The bottom-line fundamental number is stocks-to-use. I’ve long said stocks-to-use is the Readers’ Digest version of supply and demand, in that this one number can tell us the bullishness, bearishness, or neutrality of a market’s fundamentals. I’ve also argued endlessly over the years with economists, my point being there should be a strong positive correlation between stocks-to-use and cash price. Given this premise, I’ve developed my system between the two for the five major markets (corn, soybeans, and three major wheat classes) with the r-squared[I]for all near 100%. Using this system I can pull data any day of the month, but by using the end of month number it gives us a picture of the available stocks-to-use (as/u) situation at month-end, a system that should smooth out the wide changes seen at the end of a marketing year. It also puts a spotlight on what I call the Marketing Year Misdirection, meaning supply and demand is a constant flow rather than a hard line drawn between old-crop and new-crop.
CORN: The national average cash price for corn was calculated at $5.31 on June 30, 2023, a price that correlates to an end of month available stocks-to-use (as/u) of 10.6%. The end of May showed $6.28 and 9.2% with last June coming in at $7.17 and 8.0%. The collapse during June, culminating with a 33.83-cent loss on Friday, June 30 indicates the 2022-2023 marketing year remains on the path laid out during the 2010-2011 to 2013-2014 time frame (four marketing years). This was the second possible scenario discussed last month, with a possible result the cash market not bottoming out until the summer of 2024. If this continues to be the case, then we would expect as/u to continue to grow and national average basis to consistently weaken.
SOYBEANS: The national average cash price for soybeans was calculated at $14,44 on June 30, 2023, a price that correlates to an end of month available stocks-to-use (as/u) of 4.5%. The end of May showed $12.74 and 7.2% with last June coming in at $15.86 and 3.0%. Despite the sharp gains by the cash index during June, particularly the 70.36 cents on Friday, June 30, I remain concerned about the technical picture of this fundamental read. As discussed the last couple months, the index’s monthly close-only chart continues to show a head and shoulder pattern. By definition, “a return move develops which is a bounce back to the bottom of the neckline…”. Given this, the rally by the cash index is not surprising, even discussed previously as a possibility, with the measured downside target still near $10.26 (bottom dashed red line).

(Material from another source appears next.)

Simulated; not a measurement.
{"material": "amorphous SiO₂/largely crystalline HfO₂ with an oxide layer of 50% Ge and 50% Nb", "family": "dipole layers between amorphous silica and largely crystalline hafnia", "design": {"dopant": "Nb", "codopant": "Ge", "share": 50}, "added_cations_1e14_per_cm2": {"Ge": 3.63, "Nb": 3.63}, "method": "Learned potentials made this structure. NEP89 quenched the two films, and PET-MAD relaxed them, and then, with every mass set to 25 u, melted the middle of the stack at 5000 K, held it at 3200 K for 4.5 ps, cooled it to 1400 K in 9 ps and then to 100 K, and relaxed it. r²SCAN at 500 eV (PAW, Γ point, dipole correction) then relaxed it for up to 12 steps, towards 0.12 eV/Å. Atoms tagged 0 stayed where the potentials put them, and those tagged 2 moved as one body. The undoped stacks' and crystalline oxides' values were calculated beforehand in the DFT code, with the same PAW files. A threshold shift is the vacuum step of a blank, which is the same stack with a layer of HfO₂, less this stack's.", "check_against_measurements": "This method missed its check: for six elements, differences between mean shifts were 0.32 V off, where 0.25 was allowed and predicting no change gives 0.44. That supports a large change's direction, and not its size. The other quantities are unchecked. No measured shift was compared for Ge. No measured shift was compared for Nb.", "limits": "There is no silicon channel, gate metal or fixed charge, and the layer was put at the interface by hand. The potentials have no explicit long-range electrostatics. PET-MAD's energies favour large dipoles more than r²SCAN's do, so it probably exaggerates differences between layers. The slab's free faces can set its gap. The melt's height is fixed by an assumed volume for each oxide, which the added thickness mostly repeats.", "note": "This is one small glass. Its step scatters from glass to glass by 0.6 to 1.2 V, depending on the layer, so only the mean of many is a prediction. A state's shares are as the DFT code divides it among the atoms, and another division would give other shares.", "zero_of_the_shifts": "The blank only adds HfO₂ to HfO₂, which should shift nothing, yet its vacuum step lies 0.26 ± 0.05 V from that of the stack with no layer, for an unknown cause. So the zero of these shifts is unsure by about that much, and those from the blank were mostly more negative than the measured ones. This layer's mean shift is negative from the blank and positive from the stack with no layer, so the calculation doesn't show which way it moves a threshold.", "threshold_shift_of_all_cells_V": {"mean": -0.135, "standard_error": 0.064, "cells": 125, "mean_from_the_stack_with_no_layer": 0.124}, "left_out_of_the_mean_because": "the gap was under 0.2 eV", "r2SCAN": {"vacuum_step_hafnia_less_silica_eV": -3.544, "slab_gap_eV": 0.028, "highest_filled_state_shares": {"Si": 0.04, "O": 0.96, "Hf": 0.0, "Ge": 0.0, "Nb": 0.0}, "lowest_empty_state_shares": {"Si": 0.0, "O": 0.29, "Hf": 0.07, "Ge": 0.0, "Nb": 0.64}, "threshold_shift_V": 2.001, "largest_force_left_eV_per_angstrom": 0.192, "dopants": {"Ge": {"effective_coordination_number": 3.96, "oxygen_bond_angstrom": 1.747, "share_of_its_oxygens_on_Si": 0.43, "share_of_its_oxygens_on_Hf": 0.36}, "Nb": {"effective_coordination_number": 4.51, "oxygen_bond_angstrom": 1.929, "share_of_its_oxygens_on_Si": 0.12, "share_of_its_oxygens_on_Hf": 0.71}}, "Si_O_Si_bridges": 43, "oxygens_on_one_Si": 10, "O_O_bonds": 0}, "structure_from_the_learned_potentials": {"cell_angstrom": [10.5, 10.5, 29.0], "elements": "Si O Si Si Si O O O O Si O O Si O O O O O Si O O Si O O Si Si O Si O Si O O O O Si O O Si O Si O O O Si Si O Si Si Si O Si O O O Si O O O O O O O O Si O O O O O Si O O Hf O Hf O O O O O O Hf O O O Hf Hf O Hf O O Hf Hf Hf O O Hf O Hf O O Hf Hf Hf O Hf O O O Hf O O Hf Hf Hf O O O O O O Hf O O Hf O O O O O O O O O O Hf O O Hf Hf O O O O O O O Ge Nb O O Ge O O O Nb O Ge Nb O Nb O O Ge O O O O O O", "tags": "00001001110001000001110011011001110110111000011011000011100110111100100022121212221221212222211121112112212222112212212112211122222111111211111111111111111111111111111111", "positions_angstrom": [[8.664, 9.329, 6.027], [10.185, 8.838, 5.966], [7.684, 6.596, 5.88], [7.259, 2.282, 8.306], [7.557, 9.617, 12.938], [2.057, 10.131, 5.948], [5.978, 1.662, 7.512], [2.196, 6.012, 11.101], [4.172, 7.589, 11.724], [2.626, 2.259, 8.948], [9.453, 3.037, 5.033], [3.985, 9.291, 7.423], [4.941, 5.082, 6.053], [9.972, 0.178, 10.018], [10.035, 4.465, 7.282], [1.264, 8.725, 8.012], [8.048, 9.364, 7.547], [1.68, 3.224, 8.079], [7.469, 8.053, 8.347], [3.83, 10.342, 12.013], [3.492, 7.384, 9.226], [1.265, 9.975, 13.635], [6.226, 5.941, 5.537], [8.746, 0.332, 5.417], [5.068, 4.319, 9.029], [3.648, 6.536, 10.592], [8.416, 2.32, 7.191], [8.366, 10.356, 10.124], [3.964, 3.127, 9.3], [5.539, 1.998, 5.966], [4.389, 0.881, 5.696], [10.1, 6.803, 11.691], [7.006, 6.791, 18.058], [7.643, 1.135, 9.41], [3.386, 0.126, 6.738], [1.73, 1.67, 10.195], [0.312, 5.061, 9.655], [2.026, 5.938, 5.901], [7.452, 10.492, 14.344], [4.779, 9.097, 11.594], [6.596, 3.642, 8.996], [6.88, 1.986, 5.044], [7.811, 8.13, 5.279], [4.512, 8.522, 8.724], [0.859, 4.606, 8.196], [10.172, 2.032, 11.916], [10.167, 3.232, 12.956], [1.22, 8.806, 6.39], [0.621, 5.655, 11.117], [8.026, 0.036, 11.714], [9.922, 4.499, 5.653], [8.8, 5.603, 5.258], [1.813, 5.718, 7.502], [5.887, 7.891, 8.206], [9.35, 6.996, 13.15], [8.789, 3.341, 13.82], [6.079, 9.07, 12.566], [4.932, 5.23, 7.657], [3.539, 5.602, 5.435], [1.072, 10.427, 12.104], [8.891, 1.893, 16.798], [0.9, 5.006, 5.137], [4.975, 9.412, 10.014], [0.505, 0.952, 10.989], [7.929, 8.755, 9.807], [8.645, 8.443, 13.173], [4.967, 3.49, 5.742], [1.839, 7.519, 5.648], [2.514, 0.312, 14.314], [8.409, 1.913, 5.62], [7.998, 6.759, 7.495], [3.024, 1.074, 7.981], [6.308, 5.21, 22.441], [7.419, 3.46, 22.15], [4.492, 7.214, 19.869], [10.141, 10.458, 21.953], [3.393, 3.056, 15.254], [7.75, 1.711, 23.964], [3.752, 7.499, 15.152], [4.941, 1.708, 23.916], [10.14, 3.453, 21.949], [3.643, 10.457, 23.54], [1.265, 5.082, 16.219], [2.171, 10.457, 22.148], [7.421, 10.462, 22.151], [10.026, 10.201, 19.875], [1.056, 1.707, 22.43], [3.875, 5.355, 16.844], [1.058, 8.707, 22.432], [2.499, 8.708, 23.962], [2.498, 1.71, 23.956], [8.895, 3.458, 23.538], [1.058, 5.206, 22.431], [4.488, 3.323, 19.792], [5.956, 1.844, 20.088], [1.733, 8.269, 16.303], [6.308, 8.712, 22.439], [8.736, 4.659, 16.249], [0.064, 6.972, 19.81], [8.271, 3.229, 19.1], [4.892, 10.46, 21.956], [1.933, 1.438, 18.299], [10.415, 3.43, 16.281], [8.895, 10.46, 23.539], [7.752, 5.209, 23.967], [10.086, 3.593, 19.88], [10.193, 1.708, 23.909], [4.942, 5.209, 23.915], [2.17, 6.957, 22.149], [6.305, 1.711, 22.44], [8.338, 9.481, 16.861], [9.069, 5.53, 19.409], [3.644, 6.957, 23.541], [3.641, 3.457, 23.54], [7.147, 1.687, 18.229], [10.138, 6.956, 21.949], [4.942, 8.707, 23.912], [3.669, 5.265, 19.598], [2.498, 5.207, 23.961], [5.968, 10.431, 18.307], [3.346, 1.632, 20.013], [8.898, 6.958, 23.54], [7.752, 8.714, 23.966], [0.53, 1.69, 20.087], [9.867, 0.169, 16.405], [0.992, 1.716, 16.516], [4.89, 6.958, 21.956], [10.193, 5.206, 23.906], [4.89, 3.458, 21.957], [2.17, 3.459, 22.144], [10.194, 8.703, 23.908], [6.252, 5.256, 20.261], [0.852, 8.722, 20.386], [6.084, 8.586, 20.212], [0.437, 10.386, 18.126], [7.344, 8.876, 18.455], [0.83, 5.12, 20.408], [7.42, 6.961, 22.156], [4.501, 10.424, 19.746], [4.936, 3.706, 16.248], [2.908, 2.622, 12.629], [8.265, 0.334, 19.24], [0.724, 3.157, 14.272], [3.276, 3.145, 18.034], [4.487, 7.89, 17.904], [1.534, 6.63, 18.469], [10.438, 6.74, 14.341], [2.451, 3.692, 13.958], [1.821, 7.007, 14.795], [6.256, 4.462, 15.022], [4.963, 9.849, 15.698], [5.987, 0.604, 15.077], [3.222, 10.46, 17.97], [2.523, 5.415, 13.867], [1.728, 8.402, 13.547], [2.353, 5.062, 17.84], [5.196, 1.495, 13.802], [3.62, 1.093, 13.183], [3.64, 8.755, 16.511], [0.697, 3.647, 18.195], [7.326, 5.126, 18.765], [10.495, 10.22, 14.588], [3.472, 8.771, 20.235], [7.936, 4.687, 14.671], [5.943, 3.698, 18.137], [4.742, 5.351, 10.278], [9.052, 8.355, 19.427], [8.134, 5.942, 13.482], [0.314, 4.484, 12.204], [6.102, 1.84, 16.354]]}, "structure_after_r2SCAN": {"cell_angstrom": [10.5, 10.5, 29.0], "elements": "Si O Si Si Si O O O O Si O O Si O O O O O Si O O Si O O Si Si O Si O Si O O O O Si O O Si O Si O O O Si Si O Si Si Si O Si O O O Si O O O O O O O O Si O O O O O Si O O Hf O Hf O O O O O O Hf O O O Hf Hf O Hf O O Hf Hf Hf O O Hf O Hf O O Hf Hf Hf O Hf O O O Hf O O Hf Hf Hf O O O O O O Hf O O Hf O O O O O O O O O O Hf O O Hf Hf O O O O O O O Ge Nb O O Ge O O O Nb O Ge Nb O Nb O O Ge O O O O O O", "tags": "00001001110001000001110011011001110110111000011011000011100110111100100022121212221221212222211121112112212222112212212112211122222111111211111111111111111111111111111111", "positions_angstrom": [[8.664, 9.329, 6.027], [10.185, 8.838, 5.966], [7.684, 6.596, 5.88], [7.259, 2.282, 8.306], [7.828, 9.372, 12.811], [2.057, 10.131, 5.948], [5.978, 1.662, 7.512], [2.411, 5.817, 11.103], [4.306, 7.552, 11.714], [2.671, 2.285, 8.916], [9.453, 3.037, 5.033], [3.985, 9.291, 7.423], [4.941, 5.082, 6.053], [10.063, 0.172, 9.892], [10.035, 4.465, 7.282], [1.264, 8.725, 8.012], [8.048, 9.364, 7.547], [1.68, 3.224, 8.079], [7.469, 8.053, 8.347], [4.32, 10.371, 12.1], [3.524, 7.371, 9.258], [1.651, 9.907, 13.346], [6.226, 5.941, 5.537], [8.746, 0.332, 5.417], [5.123, 4.325, 9.008], [3.785, 6.495, 10.579], [8.416, 2.32, 7.191], [8.462, 10.332, 10.05], [3.996, 3.163, 9.275], [5.539, 1.998, 5.966], [4.389, 0.881, 5.696], [10.441, 6.548, 11.924], [7.692, 6.309, 18.083], [7.681, 1.132, 9.423], [3.386, 0.126, 6.738], [1.846, 1.682, 10.2], [0.381, 5.014, 9.694], [2.026, 5.938, 5.901], [7.75, 10.134, 14.27], [5.016, 9.014, 11.557], [6.637, 3.64, 8.998], [6.88, 1.986, 5.044], [7.811, 8.13, 5.279], [4.512, 8.522, 8.724], [0.859, 4.606, 8.196], [10.469, 1.676, 12.046], [10.523, 2.943, 12.988], [1.22, 8.806, 6.39], [0.85, 5.437, 11.166], [8.249, -0.078, 11.68], [9.922, 4.499, 5.653], [8.8, 5.603, 5.258], [1.813, 5.718, 7.502], [5.887, 7.891, 8.206], [9.7, 6.846, 13.346], [9.166, 3.048, 13.863], [6.366, 8.81, 12.432], [4.932, 5.23, 7.657], [3.539, 5.602, 5.435], [1.37, 10.099, 11.778], [9.665, 1.23, 16.79], [0.9, 5.006, 5.137], [5.022, 9.405, 9.993], [0.692, 0.771, 10.871], [7.975, 8.732, 9.795], [8.87, 8.183, 13.07], [4.967, 3.49, 5.742], [1.839, 7.519, 5.648], [2.686, 0.463, 14.029], [8.409, 1.913, 5.62], [7.998, 6.759, 7.495], [3.024, 1.074, 7.981], [7.149, 4.67, 22.381], [8.261, 2.92, 22.09], [5.375, 6.666, 19.784], [10.982, 9.918, 21.893], [3.786, 3.012, 15.193], [8.592, 1.171, 23.904], [3.988, 7.015, 15.418], [5.783, 1.168, 23.856], [10.981, 2.913, 21.888], [4.485, 9.917, 23.479], [1.833, 4.467, 16.343], [3.013, 9.917, 22.087], [8.263, 9.922, 22.091], [10.795, 9.657, 19.847], [1.898, 1.167, 22.37], [4.584, 4.889, 16.895], [1.899, 8.167, 22.372], [3.341, 8.168, 23.902], [3.34, 1.17, 23.896], [9.737, 2.918, 23.477], [1.899, 4.666, 22.371], [5.354, 2.888, 19.726], [6.777, 1.268, 20.046], [2.138, 8.446, 16.164], [7.15, 8.172, 22.379], [9.274, 4.107, 16.467], [0.86, 6.446, 19.739], [9.049, 2.672, 19.044], [5.733, 9.92, 21.896], [2.656, 1.028, 18.393], [11.065, 2.769, 16.343], [9.736, 9.92, 23.479], [8.594, 4.669, 23.906], [10.818, 3.111, 19.86], [11.035, 1.168, 23.849], [5.784, 4.669, 23.855], [3.012, 6.417, 22.088], [7.147, 1.171, 22.38], [9.246, 8.87, 16.812], [9.89, 4.986, 19.307], [4.486, 6.417, 23.48], [4.483, 2.917, 23.479], [7.94, 1.144, 18.162], [10.98, 6.416, 21.889], [5.783, 8.167, 23.852], [4.45, 4.759, 19.606], [3.34, 4.667, 23.901], [6.745, 9.868, 18.196], [4.18, 1.148, 19.958], [9.739, 6.418, 23.48], [8.593, 8.174, 23.906], [1.346, 1.175, 20.142], [10.81, -0.515, 16.324], [1.768, 1.189, 16.477], [5.732, 6.418, 21.896], [11.035, 4.666, 23.846], [5.732, 2.918, 21.897], [3.012, 2.919, 22.084], [11.035, 8.163, 23.848], [7.046, 4.615, 20.194], [1.656, 8.19, 20.338], [6.94, 8.085, 20.172], [1.249, 9.97, 18.192], [8.173, 8.361, 18.388], [1.658, 4.605, 20.326], [8.261, 6.421, 22.096], [5.338, 9.911, 19.721], [5.455, 3.126, 16.212], [3.449, 2.727, 12.58], [9.019, -0.239, 19.204], [1.138, 2.911, 14.261], [4.067, 2.639, 17.953], [5.155, 7.49, 17.874], [2.32, 6.241, 18.352], [10.813, 6.942, 14.547], [2.797, 3.647, 13.946], [2.241, 7.068, 14.634], [6.795, 4.071, 15.172], [5.246, 9.457, 15.546], [6.362, 0.219, 15.077], [3.932, 9.955, 18.024], [2.61, 5.358, 13.801], [2.359, 8.402, 13.393], [3.039, 4.58, 17.786], [5.503, 1.411, 14.113], [4.028, 1.167, 13.177], [4.141, 8.442, 16.672], [1.468, 2.964, 18.245], [8.122, 4.576, 18.574], [10.898, 9.949, 14.35], [4.358, 8.219, 20.24], [8.469, 4.318, 14.886], [6.687, 3.164, 18.072], [4.914, 5.36, 10.264], [9.86, 7.818, 19.385], [8.656, 5.724, 13.883], [0.624, 4.16, 12.153], [6.679, 1.314, 16.409]]}, "run_times": ["melt and quench of 2 cells with the learned potential PET-MAD, 64 runs (170 atoms): 2,487 to 5,472 s each on 4 vCPUs (AMD EPYC, Intel Xeon).", "r²SCAN relaxation, 128 runs (170 atoms): 121 to 1,749 s each on 16 vCPUs (AMD EPYC, Intel Xeon).", "HSE06 single point, 4 runs (170 atoms): 461 to 986 s each on 16 vCPUs (AMD EPYC, Intel Xeon)."]}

HRW WHEAT: he national average cash price for HRW wheat was calculated at $7.53 on June 30, 2023, a price that correlates to an end of month available stocks-to-use (as/u) of 31.8%. The end of May showed $7.57 and 31.7% with last June coming in at $9.03 and 26.3%.What jumps out at me with the HRW cash index is it didn’t drop far during June despite harvest progressing and national average basis weakening as newly harvested bushels are sold. This again indicates a large part of the 2023 crop was damaged by drought across the US Southern Plains growing area.

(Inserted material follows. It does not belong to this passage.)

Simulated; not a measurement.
{"formula": "LaMn2GeC", "space_group": "Cmcm", "property": "relaxed structure and formation energy", "method": {"name": "r²SCAN", "program": "dft", "known_error": "On magnetic metals in our tests, it missed measured formation enthalpies by 0.08 eV per atom and volumes by 2% on average. Its competing phases and elements may have used any of our builds. Put on one zero, their energies agreed within 0.13 meV per atom in nine of ten, but about one magnetic run in fifty ended in another state."}, "notes": ["A learned potential took the relaxation's first steps, and DFT finished it. No distortion of lower symmetry was looked for, except any that an order of spins or orbitals brings, so the crystal may be unstable against one.", "The hull is built from a list of measured and predicted phases of these elements, in the same method. Most of those were relaxed by a learned potential and then loosely by DFT, which in a few left the potential's cell as it was.", "In our tests the cohesive energies of 22 transition metals missed by 0.4 eV per atom on average, and a compound carries its elements' errors in proportion.", "The states at the Fermi level are averaged over about 0.1 eV.", "Our list of phases has no other structure of this formula, so none was compared.", "r²SCAN can give a metal moments that are too large, or that the real one lacks, and can choose the wrong order."], "values": {"formation_energy_eV_per_atom": -0.393, "energy_above_hull_meV_per_atom": 59, "cohesive_energy_eV_per_atom": 4.77, "band_gap_eV": 0.0, "states_at_fermi_level_per_eV_per_atom": 0.47, "unenhanced_sommerfeld_coefficient_mJ_per_K2_per_mol_of_atoms": 1.1, "density_g_per_cm3": 6.56, "volume_Å3_per_atom": 16.87, "magnetic_order": "antiferromagnetic", "kind_of_order_is_decided_in_this_method": true, "net_moment_μB_per_formula_unit": 0.0, "dimensions_of_bonding": 3, "is_polar": false, "nearest_neighbours_Å": {"Mn–C": 1.93, "Mn–Ge": 2.57, "La–C": 2.76}, "neighbours": {"La": "4 C at 2.76 Å, 3 Ge (1 at 3.18 and 2 at 3.22 Å), 10 Mn (4 at 3.31, 4 at 3.42 and 2 at 3.67 Å) and 4 La at 3.90 Å", "Mn": "1 C at 1.93 Å, 3 Ge (2 at 2.57 and 1 at 2.58 Å), 3 Mn (2 at 2.89 and 1 at 2.95 Å) and 4 La (2 at 3.31 and 2 at 3.42 Å)", "Ge": "6 Mn (4 at 2.57 and 2 at 2.58 Å) and 3 La (1 at 3.18 and 2 at 3.22 Å)", "C": "2 Mn at 1.93 Å (180° apart) and 4 La at 2.76 Å [CMn₂La₄ octahedron]"}, "shortest_distances_of_other_pairs_Å": {"Ge–Ge": 3.9}, "lowest_mixture_of_other_formulas": [{"formula": "LaMn2Ge2", "space_group": "I4/mmm", "share_of_atoms": 0.484, "formation_energy_eV_per_atom": -0.653, "structure_is_from": "the Materials Project"}, {"formula": "La11Mn3C18", "space_group": "R-3", "share_of_atoms": 0.275, "formation_energy_eV_per_atom": -0.378, "structure_is_from": "the Materials Project"}, {"formula": "Mn4C", "space_group": "Pm-3m", "share_of_atoms": 0.226, "formation_energy_eV_per_atom": -0.076, "structure_is_from": "our own calculations"}, {"formula": "La4Ge3", "space_group": "I-43d", "share_of_atoms": 0.015, "formation_energy_eV_per_atom": -0.974, "structure_is_by_analogy": true}], "energy_above_that_mixture_meV_per_atom": 59}, "structure": {"cell": {"a": 3.897, "b": 11.485, "c": 7.539}, "sites": [["La", "4c", 0, 0.4561, 0.25], ["Mn", "8f", 0, 0.1639, 0.0542], ["Ge", "4c", 0, 0.7327, 0.25], ["C", "4a", 0, 0, 0]], "relaxed_in": "r²SCAN", "before_relaxation": {"source": "a guess, made by putting other elements into a structure that a learned potential had relaxed, and scaling its cell", "space_group": "Cmcm", "cell": {"a": 4.072, "b": 10.953, "c": 6.989}, "sites": [["La", "4c", 0, 0.4423, 0.25], ["Mn", "8f", 0, 0.1585, 0.0583], ["Ge", "4c", 0, 0.7244, 0.25], ["C", "4a", 0, 0, 0]]}}, "notes_on_the_results": {"notes": ["Through its 4 C, La shares edges with 4 La, and corners with 4 La (La–C–La 180°). That count leaves out Mn and Ge.", "The formation energy is relative to double hcp La, antiferromagnetic δ-Mn (lower in r²SCAN than its usual form), diamond Ge and graphite."]}, "run_times": {"relaxation_and_ground_state": ["The learned potential PET-OMat, first guess at the structure, which DFT may not use (10 atoms): 9 s on 4 vCPUs (AMD EPYC).", "r²SCAN single point, 14 runs (10 atoms): from 11 s (225 k-points, light settings) to 35 s (162 k-points, spin-polarised, light settings) on 4 vCPUs (AMD EPYC), summing to 5.6 min.", "r²SCAN single point, 17 runs (spin-polarised): from 8 s (10 atoms, 225 k-points, light settings) to 21 s (10 atoms, 540 k-points) on 16 vCPUs (AMD EPYC), summing to 3.5 min.", "r²SCAN relaxation, 5 runs (10 atoms, 240 k-points, spin-polarised): from 18 s (6 steps) to 35 s (12 steps) on 16 vCPUs (AMD EPYC), summing to 2.3 min.", "r²SCAN single point with band energies (10 atoms, 540 k-points, bands at 204 k-points, spin-polarised): 39 s on 16 vCPUs (AMD EPYC).", "Together these used 2.1 vCPU-hours."]}}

SRW WHEAT: The national average cash price for SRW wheat was calculated at $5.97 on June 30, 2023, a price that correlates to an end of month available stocks-to-use (as/u) of 38.4%. The end of May showed $5.52 and 41.0% with last June coming in at $8.09 and 28.2%. The winter wheat situation gets even more interesting as the SRW cash index increased by 45 cents during June. This despite futures spreads growing more bearish, the the July-September covering 83% calculated full commercial carry at the close of Friday, June 30 and the September-December covering 69%, with 67% or more considered bearish.
HRS WHEAT: The national average cash price for HRS wheat was calculated at $7.75 on June 30, 2023, a price that correlates to an end of month available stocks-to-use (as/u) of 33.8%. The end of May showed $7.48 and 35.0% with last June coming in at $9.46 and 27.4%. The cash HRS index firmed during June indicating the supply and demand situation was tightening. Harvest remains a couple months away meaning merchandisers will have to continue to push for available supplies.
[i] R-squared is defined as “a statistical measure of fit that indicates how much variation of a dependent variable is explained by the independent variable in a regression model.” (Investopedia). In my world, it is how closely related two (or more) variables are, in this case national average cash price and stocks-to-use.